On the one hand, having a vote close to the election could motivate conservative voters in Republican-leaning states where Democrats like Manchin and Heitkamp are playing defense, driving Republicans to the polls. At the same time, it could energize progressives whose votes Democratic senators need to win — and help in House races that are being waged in swing and suburban districts.

In particular, Schumer and his fellow Democrats are seeking emails and other records relating to Kavanaugh’s time as staff secretary to former President George W. Bush, a role that required him to determine which papers landed on the president’s desk — and made him privy to decision-making at the highest levels of the White House.

The Democrats are citing as precedent the confirmation of Justice Elena Kagan, who served in the Clinton White House. When Obama nominated her in 2010, the White House moved to release more than 170,000 documents related to her tenure, and Obama did not invoke “executive privilege” — the power of the president to withhold executive branch documents from Congress or the courts.

“We want the same procedure that was used for Justice Kagan,” Feinstein said Monday. “That was the Republican procedure, and for some reason there’s opposition to that now.”

But a spokesman for Sen. Mitch McConnell of Kentucky, the majority leader, said the “Kagan standard,” as Schumer and Feinstein call it, did not hold. The spokesman, Don Stewart, noted that Republicans did not refuse to meet with Kagan; McConnell met with her two days after her nomination.

The Judiciary Committee’s chairman, Grassley, said the release of the White House emails was still a matter of negotiation. He noted that Kavanaugh had already begun providing records to the committee, along with answers in a lengthy questionnaire.

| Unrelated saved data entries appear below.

Calculated properties

Calculations on MnRb₂I₄ [I4/mmm] (-2.25% biaxial strain in the (001) plane) with M06-SX yield a computed energy gap of 3.9 eV.

With r²SCAN+rVV10, we obtain for BaTiNb2O8 [P-3m1] a heat of formation of -3.1 eV atom⁻¹.

With PBEsol, we obtain for NbAlBa₂O₆ [Fm-3m] (remark: doubtful) a directionally averaged hole effective mass (harmonic mean) of 1.200 m_0.

With AM05, we obtain for ZnRhSc₂ [P4/mmm] (remark: doubtful) a mean magnitude of the group velocity on the Fermi surface of 3.409 10⁵ m/s.

Calculations on HgMn₃Se₂Te₂ [P3m1] with HSE06 (remark: not the ground state) yield a heat of formation of -0.7 eV atom⁻¹.

With MS-B86bl, we obtain for Cu4Hg2SiGeS8 [Pm] (-1% uniaxial strain along [100]) a computed energy gap of 0.5 eV.

Calculations on Mg₂CaP₂ [P-3m1] with DD-PBE0 yield a computed energy gap of 2.1 eV.

Calculations on CoRuVSi₃ [R3m] (+2% biaxial strain in the (0001) plane) with HSE06 yield a computed energy gap of 0.0 eV.

Calculations on NiAs-type MgSe with HSE12 yield a volume per atom of 20 Å^3/atom.

Calculations on ZnHgSeS [Cc] with Stillinger-Weber (force field) yield an incompressibility of 70 GPa.

With PBEsol, we obtain for Hf4CN [Cmmm] a min. optical phonon freq. at Γ (imag. as negative) of 45.10 cm^-1, a λ_ep of 0.339 and an electron mean free path at room temperature of 6.321 nm.

Calculations on TiVGe2Si2 [F222] with PET-MAD-S 1.6 (machine-learned potential) yield a volume per atom of 14 Å^3/atom.

With HSE06, we obtain for Ba₄As₂HBr [R-3m] a volume per atom of 36 Å^3/atom.

With PET-MAD-S 1.6+D3(BJ) (machine-learned potential), we obtain for Li₄RbCsAs₂ [Pmm2] a volume per atom of 25 Å^3/atom.

With optB86b-vdW, we obtain for MgZrIrNi [F-43m] a volume per atom of 16 Å^3/atom.

Calculations on Rh₃CoO₈ [R-3m] with rVV10 (remark: doubtful) yield an elastic tensor component C44 of 6.27 GPa, a largest normal-mode wavenumber at the simulation cell's Brillouin-zone center of 523.1 cm^-1 and a Voigt-Reuss-Hill Poisson ratio ν_VRH of 0.319.

Calculations on AlScN₂ [P4mm] with PBEsol yield a min. optical phonon freq. at Γ (imag. as negative) of 141.5 cm^-1.

Calculations on GaAgAuY [Imm2] with HSE06 yield a volume per atom of 20 Å^3/atom.

Calculations on GeCl₄ [I-42m] with DD-r²SCANH yield a computed energy gap of 8.3 eV.

Calculations on NbSi₅C₆ [P3m1] with AM05 yield a DOS within ~0.4 eV of E_F of 0.205 states/eV per atom.

With PBEsol, we obtain for BaO₂ [Immm] a volume per atom of 18 Å^3/atom. When BaO2 (I4/mmm) is measured, the volume is 16.33 Å³/atom (diffraction).

With PBE0, we obtain for In3AlN3P [P3m1] (remark: doubtful: the run may have ended in a false, metastable or unconverged electronic or spin state) a computed min. direct gap of 0.357 eV.

Calculations on Ti₂Ta₂CN [Imm2] with HSE06 yield a DOS within ~0.2 eV of E_F of 0.345 states/eV per atom.

With HSE06, we obtain for ZnBa₂SbO₆ [Fm-3m] a computed energy gap of 0.0 eV.

With MS-B86bl, we obtain for BaSrO2 [P4/mmm] a volume per atom of 20 Å^3/atom.

Calculations on InRuSc₂ [P4/mmm] with r2SCAN yield a computed energy gap of 0.0 eV.

Calculations on Al₂CuCo [P4/mmm] with PET-OMat-S (machine-learned potential) yield an incompressibility of 144 GPa.

Calculations on Li₂CaSrP₂ [P-3m1] with PBEsol yield a directionally averaged hole effective mass (harmonic mean) of 0.244 m_0, an isotropic shear modulus μ (Hill approximation) of 40.52 GPa, a VRH-averaged elastic modulus E of 95.87 GPa, an elastic tensor component C11 of 117.1 GPa and an elastic tensor component C12 of 23.09 GPa.

With SevenNet-0 (machine-learned potential), we obtain for KGeO₂H [Cmcm] a min. optical phonon freq. at Γ (imag. as negative) of 37.00 cm^-1.

Calculations on CuAg₂ [I4/mcm] with vdW-DF-C09 (remark: without LO-TO splitting) yield a maximum zone-center phonon frequency (no LO-TO splitting) of 293 cm^-1.

With LDA, we obtain for Al4GaP3Se3 [Pmm2] (remark: doubtful: it includes the strain energy of another functional's geometry) a heat of formation of -0.7 eV atom⁻¹.

Calculations on Ti4Pt4PbSi3 [I-42m] with r2SCAN yield a heat of formation of -0.9 eV atom⁻¹.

“I would think people that are worried about getting information would start looking at the 109 pages that we got from his questionnaire, with reference to all the cases, all of his law review articles, all of his speeches, all that sort of stuff,” Grassley said.

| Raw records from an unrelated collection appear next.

Calculated properties

| compound | symmetry | system | method | remark | result | observed |
|---|---|---|---|---|---|---|
| HfZrC | P3m1 | N substituting for C, 1 in 9 | vdW-DF2 | doubtful: it includes the strain energy of another functional's geometry | energy of substitution -1.9 eV | - |
| MnCaF$_{6}$ | Fm$\bar{3}$m | Fe-for-Mn substitution (FeMn), 1 in 4 | PBEsol | - | energy of substitution 2.5 eV | - |
| YGe | I4$_{1}$/amd | (001) slab, 16.0 Å film | PBEsol | - | calculated band gap 0.0 eV | bulk YGe (Cmcm): band gap 0 eV (metallic, no gap) |
| CoFe$_{2}$ | Fmmm | (001) slab, 11.9 Å film | r2SCAN | - | WF 5.0 eV | - |
| ZnHf$_{2}$C | P6$_{3}$/mmc | B-for-C substitution (BC), 1 in 8 | r2SCAN | - | energy of substitution 1.4 eV | - |
| Sr2InSn | P21/m | - | HSE06 | doubtful: it includes the strain energy of another functional's geometry | formation energy per atom -0.6 eV atom⁻¹ | - |
| CaYPd6 | P4/mmm | neutral Y vacancy, 32-atom cell | r²SCAN+SOC | - | density of states N(E) averaged over approximately E$_{F}$ ± 0.4 eV 0.737 states/eV per atom | - |
| GaAg$_{2}$BO$_{4}$ | I$\bar{4}$ | Ni-for-Ag substitution (NiAg) (site 2 of 2), 12.5% Ni | r2SCAN | - | a-axis length 4.792 angstrom; unit-cell parameter c 7.717 angstrom; doped-site bond distance d$_{avg}$, averaged over the 4 nearest neighbours 2.266 angstrom; volume change per atom -1.431 % | - |
| AgCdGaTe3 | Cm | (010) surface, 8.9 Å film | r²SCAN+D3(BJ) | - | electron affinity 3.7 eV | - |
| ordered TaMoS$_{3.5}$Te$_{0.5}$ | P3m1 | neutral vacant Mo site (VMo) (site 1 of 2), 36-atom cell | r²SCAN+D3(BJ) | - | mean radial displacement of the defect's first coordination shell (positive outward) 0.043 angstrom; maximum change in position of a host atom 0.327 angstrom | - |
| Ru5Sn7 | I4mm | - | LAK | doubtful: it includes the strain energy of another functional's geometry | formation energy per atom 0.0 eV atom⁻¹ | - |
| FeMo$_{2}$Ta$_{3}$ | P4/mmm | (110) slab, 6.7 Å film | r2SCAN | doubtful | highest spin moment of any atom 2.548 Bohr magnetons | - |
| Ni6Zn2Ge | P-62m | (10-10) surface, 11.7 Å film | vdW-DF2 | - | WF 5.1 eV | - |
| Co$_{3}$Ti$_{2}$Sc | P4/mmm | (110) slab, 8.4 Å film | r²SCAN+rVV10 | doubtful | density of states N(E) averaged over approximately E$_{F}$ ± 0.2 eV 0.655 states/eV per atom; spin polarization near the Fermi level -10.62 %; highest spin moment of any atom 1.257 Bohr magnetons | - |
| Al$_{3}$Cu$_{2}$Rh | P4/mmm | Pb-for-Al substitution (PbAl) (next to 6 Al, 4 Cu and 4 Rh), 1 in 12 | SevenNet-l3i5 (machine-learned potential) | - | energy of substitution 2.4 eV | - |
| L12 FeNi$_{3}$ | Pm$\bar{3}$m | Na-for-Ni substitution (NaNi), 1 in 24 | r2SCAN | - | density of states N(E) averaged over approximately E$_{F}$ ± 0.4 eV 0.575 states/eV per atom; spin polarization near the Fermi level -58.00 %; net μ$_{spin}$ per cell 41.01 Bohr magnetons; highest spin moment of any atom 3.216 Bohr magnetons | - |
| FePdP | P4/nmm | (100) surface, 7.2 Å film | PBEsol | doubtful | spin polarization near the Fermi level -20.52 % | - |
| Zn7S5SeTe | R3m | neutral Zn vacancy (site 1 of 7), 42-atom cell | r2SCAN | - | mean radial displacement of the defect's first coordination shell (positive outward) 0.011 angstrom; maximum change in position of a host atom 0.275 angstrom | - |
| AuNaSe$_{2}$ | P2$_{1}$/c | neutral interstitial He (He$_{i}$), 32-atom cell, from the pure elements | r2SCAN | - | defect formation enthalpy ΔH$_{f}$ 0.8 eV | - |
| ordered In$_{0.4}$Al$_{0.2}$Ga$_{0.4}$P$_{0.8}$As$_{0.2}$ | Cm | - | HSE06 | - | formation energy per atom -0.5 eV atom⁻¹ | - |
| PtFe$_{3}$N | Pm$\bar{3}$m | - | PBEsol | - | calculated band gap 0.0 eV | - |
| Ra2TeH2 | I4/mmm | (101) surface, 12.7 Å film | TPSS | - | IP 2.6 eV | - |
| Nb3Ir | Pm-3n | Sn substituting for Ir, 1 in 8 | r2SCAN | - | a-axis length 5.167 angstrom; doped-site bond distance d$_{avg}$, averaged over the 12 nearest neighbours 2.930 angstrom; volume change per atom 1.011 % | - |
| CaMnFeGe2 | I-4m2 | - | LDA | - | calculated band gap 0.0 eV | - |
| SnInPd$_{2}$Sr | P4/nmm | (100) slab, 9.3 Å film | PBEsol | - | mean nearest-neighbor separation 2.739 angstrom; vertical distance between the film's topmost and bottommost nuclei 7.755 angstrom; min. internuclear distance 2.636 angstrom | - |
| Sn$_{4}$AlAg$_{3}$Ca$_{2}$ | P$\bar{4}$m2 | neutral vacant Ca site (VCa), 30-atom cell, from the pure elements | PET-OMat-S (machine-learned potential) | - | defect formation enthalpy ΔH$_{f}$ 2.3 eV | - |
| SrSn2As2 | R-3m | Sb substituting for Sn, 1 in 14 | r2SCAN | - | calculated HOMO-LUMO gap 0.000 eV | - |
| Ga$_{2}$Al$_{3}$N$_{3}$As$_{2}$ | C2 | - | LDA | - | calculated band gap 1.1 eV | - |
| NiTiSi$_{4}$ | C2/m | neutral vacant Si site (VSi) (next to 4 Ni and 6 Si), 36-atom cell | SG4 | - | density of states N(E) averaged over approximately E$_{F}$ ± 0.4 eV 0.360 states/eV per atom | - |
| In$_{3}$N$_{2}$P | P1 | S-for-N substitution (SN) (site 2 of 4), 1 in 16 | optPBE-vdW | doubtful | energy of substitution -1.3 eV | - |
| NiBa$_{3}$O$_{4}$ | R$\bar{3}$c | K-for-Ba substitution (KBa), 1 in 12 | r2SCAN | - | a-axis length 7.834 angstrom; unit-cell parameter c 16.64 angstrom; doped-site bond distance d$_{avg}$, averaged over the 7 nearest neighbours 2.906 angstrom; volume change per atom 0.005 % | - |
| Heusler FeCo$_{2}$Si | - | Pt-for-Co substitution (PtCo), 1 in 16 | r²SCAN+rVV10 | - | density of states N(E) averaged over approximately E$_{F}$ ± 0.4 eV 0.504 states/eV per atom; spin polarization near the Fermi level -45.52 %; net μ$_{spin}$ per cell 48.01 Bohr magnetons; highest spin moment of any atom 3.152 Bohr magnetons | - |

The questionnaire yielded at least one tidbit that Democrats are trumpeting as reason to object to Kavanaugh: the judge’s statements that the unanimous 1974 Supreme Court ruling that forced President Richard M. Nixon to turn over the Watergate tapes might have been wrong.

The judge’s beliefs about that case are relevant in light of the special counsel’s investigation into whether Trump’s campaign colluded with Russia to interfere in the 2016 presidential election, or whether he obstructed justice. Democrats have expressed deep concern over Kavanaugh’s expansive view of presidential powers.

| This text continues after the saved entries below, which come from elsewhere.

Q: What does HSE06 give for Sn$_5$BiSb$_4$ (I4/mmm, #139)?
A: The D(E) averaged from about 0.2 eV below to about 0.2 eV above E$_F$ is 0.486 states/eV per atom.

Q: What does HSE06 give for a (001) slab of Pt$_2$Ag$_3$ (P4$_2$/m, #84) (8.0 Å slab)?
A: The D(E) averaged from about 0.2 eV below to about 0.2 eV above E$_F$ is 0.412 states/eV per atom.

Q: What does N12 give for a (11$\bar{2}$0) slab of MnPdS$_2$ (R$\bar{3}$m, #166) (9.3 Å slab)?
A: The D(E) averaged from about 0.2 eV below to about 0.2 eV above E$_F$ is 0.719 states/eV per atom, the spin polarisation near the Fermi level is -7.78 % and the largest atomic spin magnetic moment is 3.324 Bohr magnetons.

Task: estimate the PBEsol result for a (10$\bar{1}$0) slab of CaZnIn (P$\bar{6}$2m, #189) (12.6 Å slab).
Answer: D(E) averaged from about 0.2 eV below to about 0.2 eV above E$_F$ 0.535 states/eV per atom

Task: estimate the mBEEF result for a (11$\bar{2}$0) slab of Nb$_2$GaC (R$\bar{3}$m, #166) (9.4 Å slab).
Answer: D(E) averaged from about 0.2 eV below to about 0.2 eV above E$_F$ 0.549 states/eV per atom

Task: estimate the PBEsol result for HfNbIn (I4mm, #107).
Answer: D(E) averaged from about 0.2 eV below to about 0.2 eV above E$_F$ 1.072 states/eV per atom and mean magnitude of the group velocity on the Fermi surface 2.396 10⁵ m/s

Task: estimate the PBEsol result for a (110) film of Ag3Al7 (about 12 Å thick ({551} on the underlying cubic axes)).
Answer: D(E) averaged from about 0.2 eV below to about 0.2 eV above E$_F$ 0.383 states/eV per atom

Task: estimate the optB86b-vdW result for TiGe (Cmcm, #63).
Answer: D(E) averaged from about 0.2 eV below to about 0.2 eV above E$_F$ 0.518 states/eV per atom and mean magnitude of the group velocity on the Fermi surface 2.656 10⁵ m/s

Q: What does r2SCAN give for the (010) surface of Ba2SnBi2 (Immm) (11.1 Å film)?
A: The D(E) averaged from about 0.2 eV below to about 0.2 eV above E$_F$ is 0.529 states/eV per atom.

Q: What does r2SCAN+SOC give for the (110) surface of PtAg5 (P4/mmm) (6.0 Å film) (remark: doubtful)?
A: The D(E) averaged from about 0.2 eV below to about 0.2 eV above E$_F$ is 0.426 states/eV per atom.

Q: What does PBEsol give for a (10$\bar{1}$0) slab of TiPo (P6$_3$/mmc, #194) (9.7 Å slab)?
A: The D(E) averaged from about 0.2 eV below to about 0.2 eV above E$_F$ is 1.310 states/eV per atom.

Q: What does r2SCAN give for RuRh$_2$Pt (I4/mmm, #139)?
A: The D(E) averaged from about 0.2 eV below to about 0.2 eV above E$_F$ is 1.088 states/eV per atom and the mean magnitude of the group velocity on the Fermi surface is 4.848 10⁵ m/s.

Q: What does HSE06 give for a thin (100)-oriented layer of Mn$_2$Pt$_5$Zn (slab thickness ca. 8 Å, Miller indices {110} in the underlying cubic lattice, Cr substitution at the outermost Mn positions)?
A: The D(E) averaged from about 0.2 eV below to about 0.2 eV above E$_F$ is 0.382 states/eV per atom, the spin polarisation near the Fermi level is -5.96 % and the largest atomic spin magnetic moment is 4.325 Bohr magnetons.

Q: What does BEEF-vdW give for a (110) slab of Mg$_4$ZnIn$_5$ (P4/mmm, #123) (8.9 Å slab)?
A: The D(E) averaged from about 0.2 eV below to about 0.2 eV above E$_F$ is 0.440 states/eV per atom.

Q: What does r2SCAN+SOC give for the (110) surface of LaScAl2 (P4/mmm) (10.0 Å film)?
A: The D(E) averaged from about 0.2 eV below to about 0.2 eV above E$_F$ is 0.619 states/eV per atom.

Task: estimate the PBEsol result for the (100) surface of Ba2Bi (I4/mmm) (5.2 Å film).
Answer: D(E) averaged from about 0.2 eV below to about 0.2 eV above E$_F$ 1.624 states/eV per atom

Q: What does HSE12s give for SrAgAl2Si (Imm2)?
A: The D(E) averaged from about 0.2 eV below to about 0.2 eV above E$_F$ is 0.197 states/eV per atom.

Q: What does HSE06 give for a (001) slab of Hf$_2$Zr$_2$Nb$_3$N$_7$ (C2/m, #12) (14.0 Å slab)?
A: The D(E) averaged from about 0.2 eV below to about 0.2 eV above E$_F$ is 0.257 states/eV per atom.

Task: estimate the HSE06 result for the (0001) surface of Zn4Al3 (P63/m) (9.2 Å film).
Answer: D(E) averaged from about 0.2 eV below to about 0.2 eV above E$_F$ 0.299 states/eV per atom

Q: What does LDA give for a nanosheet of MoVSeTe$_3$ (C2/m, #12) (layer count 1)?
A: The D(E) averaged from about 0.2 eV below to about 0.2 eV above E$_F$ is 0.679 states/eV per atom, the spin polarisation near the Fermi level is -19.97 % and the largest atomic spin magnetic moment is 0.741 Bohr magnetons.

Task: estimate the HSE06 result for the (110) surface of Nb8Mo (I4/mmm) (13.8 Å film).
Answer: D(E) averaged from about 0.2 eV below to about 0.2 eV above E$_F$ 0.997 states/eV per atom

Task: estimate the SG4 result for a (100) slab of Hf$_2$PtGa$_2$ (C2/m, #12) (9.0 Å slab).
Answer: D(E) averaged from about 0.2 eV below to about 0.2 eV above E$_F$ 0.751 states/eV per atom

Q: What does r2SCAN+SOC give for a (100) slab of HfTaSi (P4/nmm, #129) (5.7 Å slab)?
A: The D(E) averaged from about 0.2 eV below to about 0.2 eV above E$_F$ is 0.927 states/eV per atom.

Task: estimate the LDA result for a (010) slab of TiSi (Cmcm, #63) (4.7 Å slab).
Answer: D(E) averaged from about 0.2 eV below to about 0.2 eV above E$_F$ 0.631 states/eV per atom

“He has a view of presidential powers that is not only imperial, it is essentially out of the mainstream,” said Sen. Richard Blumenthal, D-Conn.

Kavanaugh has an unusually long paper trail — by some estimates more than 1 million pages of records — from his career in Republican politics and public service dating back to his days working for Kenneth W. Starr, the independent counsel who investigated former President Bill Clinton. He also served on Bush’s legal team during the Florida recount in the disputed presidential election of 2000, before joining the Bush White House.

White House officials said Monday that they expect senators will ultimately be provided with a large number of documents to examine from Kavanaugh’s time working for Bush.

Raj Shah, a White House spokesman, declined to say whether Trump would seek to exert executive privilege on some of the documents, saying that a review of the information by the Justice Department would be handled “document by document.”

But he said current White House officials expect that many of the emails and other memorandums from the judge’s past will eventually be delivered to senators to help them make their confirmation decision.

“We are going to let Grassley and Feinstein work out what they think is relevant to produce a thorough, transparent review without a taxpayer-funder fishing expedition,” Shah said.